What is needed is a copy of each line in the listing below that contains "band".

Data extracts:
++++++
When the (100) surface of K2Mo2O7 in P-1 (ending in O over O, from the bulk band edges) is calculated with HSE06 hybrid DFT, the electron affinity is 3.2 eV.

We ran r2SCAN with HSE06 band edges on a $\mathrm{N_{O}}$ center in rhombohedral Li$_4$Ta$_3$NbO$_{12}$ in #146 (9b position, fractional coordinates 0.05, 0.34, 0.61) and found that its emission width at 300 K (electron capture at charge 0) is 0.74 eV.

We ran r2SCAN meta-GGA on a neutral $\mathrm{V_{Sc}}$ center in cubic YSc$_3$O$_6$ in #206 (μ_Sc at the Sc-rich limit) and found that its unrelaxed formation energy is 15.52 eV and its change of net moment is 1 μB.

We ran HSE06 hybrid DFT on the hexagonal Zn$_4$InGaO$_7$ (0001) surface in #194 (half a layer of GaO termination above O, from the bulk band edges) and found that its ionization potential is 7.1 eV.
++++++
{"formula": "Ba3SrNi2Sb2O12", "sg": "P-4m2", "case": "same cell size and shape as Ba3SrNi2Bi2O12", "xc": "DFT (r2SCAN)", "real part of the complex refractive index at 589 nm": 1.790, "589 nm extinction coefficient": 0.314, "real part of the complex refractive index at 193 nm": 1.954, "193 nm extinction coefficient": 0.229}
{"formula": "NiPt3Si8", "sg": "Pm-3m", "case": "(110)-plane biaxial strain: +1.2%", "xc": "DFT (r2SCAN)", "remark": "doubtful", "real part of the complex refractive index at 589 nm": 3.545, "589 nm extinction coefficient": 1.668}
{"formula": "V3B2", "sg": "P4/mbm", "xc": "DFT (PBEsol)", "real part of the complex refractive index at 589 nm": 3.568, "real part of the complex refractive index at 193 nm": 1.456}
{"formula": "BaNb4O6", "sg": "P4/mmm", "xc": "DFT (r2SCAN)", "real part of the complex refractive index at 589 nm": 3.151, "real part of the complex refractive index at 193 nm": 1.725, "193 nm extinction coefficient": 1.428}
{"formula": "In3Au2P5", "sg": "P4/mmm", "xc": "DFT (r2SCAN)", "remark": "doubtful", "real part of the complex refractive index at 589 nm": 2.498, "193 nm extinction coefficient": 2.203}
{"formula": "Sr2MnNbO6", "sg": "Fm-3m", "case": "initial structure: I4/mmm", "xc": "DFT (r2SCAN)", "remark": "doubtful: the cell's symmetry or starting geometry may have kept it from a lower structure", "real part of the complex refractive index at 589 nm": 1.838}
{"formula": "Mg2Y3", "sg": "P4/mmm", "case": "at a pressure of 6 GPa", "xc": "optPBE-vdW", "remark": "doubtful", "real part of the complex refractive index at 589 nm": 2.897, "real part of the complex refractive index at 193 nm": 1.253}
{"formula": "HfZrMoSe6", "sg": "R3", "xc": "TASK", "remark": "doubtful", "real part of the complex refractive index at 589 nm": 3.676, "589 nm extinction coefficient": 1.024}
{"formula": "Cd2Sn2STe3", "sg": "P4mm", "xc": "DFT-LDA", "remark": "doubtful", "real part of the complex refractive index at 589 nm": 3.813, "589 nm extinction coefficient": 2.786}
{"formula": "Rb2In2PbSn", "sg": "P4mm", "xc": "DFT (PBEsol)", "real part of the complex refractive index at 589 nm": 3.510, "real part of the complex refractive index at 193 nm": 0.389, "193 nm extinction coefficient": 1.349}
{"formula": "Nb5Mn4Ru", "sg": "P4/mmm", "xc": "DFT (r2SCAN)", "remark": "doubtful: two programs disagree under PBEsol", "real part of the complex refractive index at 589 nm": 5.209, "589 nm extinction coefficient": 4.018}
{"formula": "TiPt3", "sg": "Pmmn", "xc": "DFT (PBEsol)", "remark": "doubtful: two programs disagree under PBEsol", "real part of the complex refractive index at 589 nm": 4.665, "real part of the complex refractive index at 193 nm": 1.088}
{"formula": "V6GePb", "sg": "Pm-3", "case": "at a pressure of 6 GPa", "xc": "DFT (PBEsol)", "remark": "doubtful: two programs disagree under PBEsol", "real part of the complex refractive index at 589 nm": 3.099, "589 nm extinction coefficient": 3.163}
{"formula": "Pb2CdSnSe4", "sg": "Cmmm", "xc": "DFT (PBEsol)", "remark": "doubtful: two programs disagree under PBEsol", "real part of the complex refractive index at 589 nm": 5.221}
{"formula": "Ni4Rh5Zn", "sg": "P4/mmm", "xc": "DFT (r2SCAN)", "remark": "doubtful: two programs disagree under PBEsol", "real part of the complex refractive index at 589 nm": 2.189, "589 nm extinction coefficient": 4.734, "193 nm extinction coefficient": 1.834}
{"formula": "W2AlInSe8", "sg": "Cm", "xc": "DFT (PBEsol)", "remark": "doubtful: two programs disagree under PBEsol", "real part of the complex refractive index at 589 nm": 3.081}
++++++
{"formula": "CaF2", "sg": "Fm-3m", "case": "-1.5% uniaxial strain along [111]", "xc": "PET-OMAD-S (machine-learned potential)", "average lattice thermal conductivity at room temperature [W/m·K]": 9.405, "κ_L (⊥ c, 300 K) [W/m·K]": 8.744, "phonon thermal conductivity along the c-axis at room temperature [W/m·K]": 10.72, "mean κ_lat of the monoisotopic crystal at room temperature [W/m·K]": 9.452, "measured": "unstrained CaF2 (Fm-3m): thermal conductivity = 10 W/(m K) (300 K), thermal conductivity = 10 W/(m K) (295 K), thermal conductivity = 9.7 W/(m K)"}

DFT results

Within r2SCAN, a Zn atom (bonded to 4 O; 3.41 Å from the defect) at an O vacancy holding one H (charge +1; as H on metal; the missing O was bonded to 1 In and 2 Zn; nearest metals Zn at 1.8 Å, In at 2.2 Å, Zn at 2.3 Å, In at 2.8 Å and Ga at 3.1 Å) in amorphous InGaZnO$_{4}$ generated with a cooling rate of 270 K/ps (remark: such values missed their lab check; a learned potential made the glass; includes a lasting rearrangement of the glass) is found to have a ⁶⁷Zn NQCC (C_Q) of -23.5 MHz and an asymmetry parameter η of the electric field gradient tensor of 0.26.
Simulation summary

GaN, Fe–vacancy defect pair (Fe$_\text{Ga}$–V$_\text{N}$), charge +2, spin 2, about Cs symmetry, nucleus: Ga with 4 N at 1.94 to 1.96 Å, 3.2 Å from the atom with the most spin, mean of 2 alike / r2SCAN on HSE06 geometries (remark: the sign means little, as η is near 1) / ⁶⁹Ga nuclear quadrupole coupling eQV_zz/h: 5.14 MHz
++++++
Response below:
When the (100) surface of K2Mo2O7 in P-1 (ending in O over O, from the bulk band edges) is calculated with HSE06 hybrid DFT, the electron affinity is 3.2 eV.
We ran r2SCAN with HSE06 band edges on a $\mathrm{N_{O}}$ center in rhombohedral Li$_4$Ta$_3$NbO$_{12}$ in #146 (9b position, fractional coordinates 0.05, 0.34, 0.61) and found that its emission width at 300 K (electron capture at charge 0) is 0.74 eV.
We ran HSE06 hybrid DFT on the hexagonal Zn$_4$InGaO$_7$ (0001) surface in #194 (half a layer of GaO termination above O, from the bulk band edges) and found that its ionization potential is 7.1 eV.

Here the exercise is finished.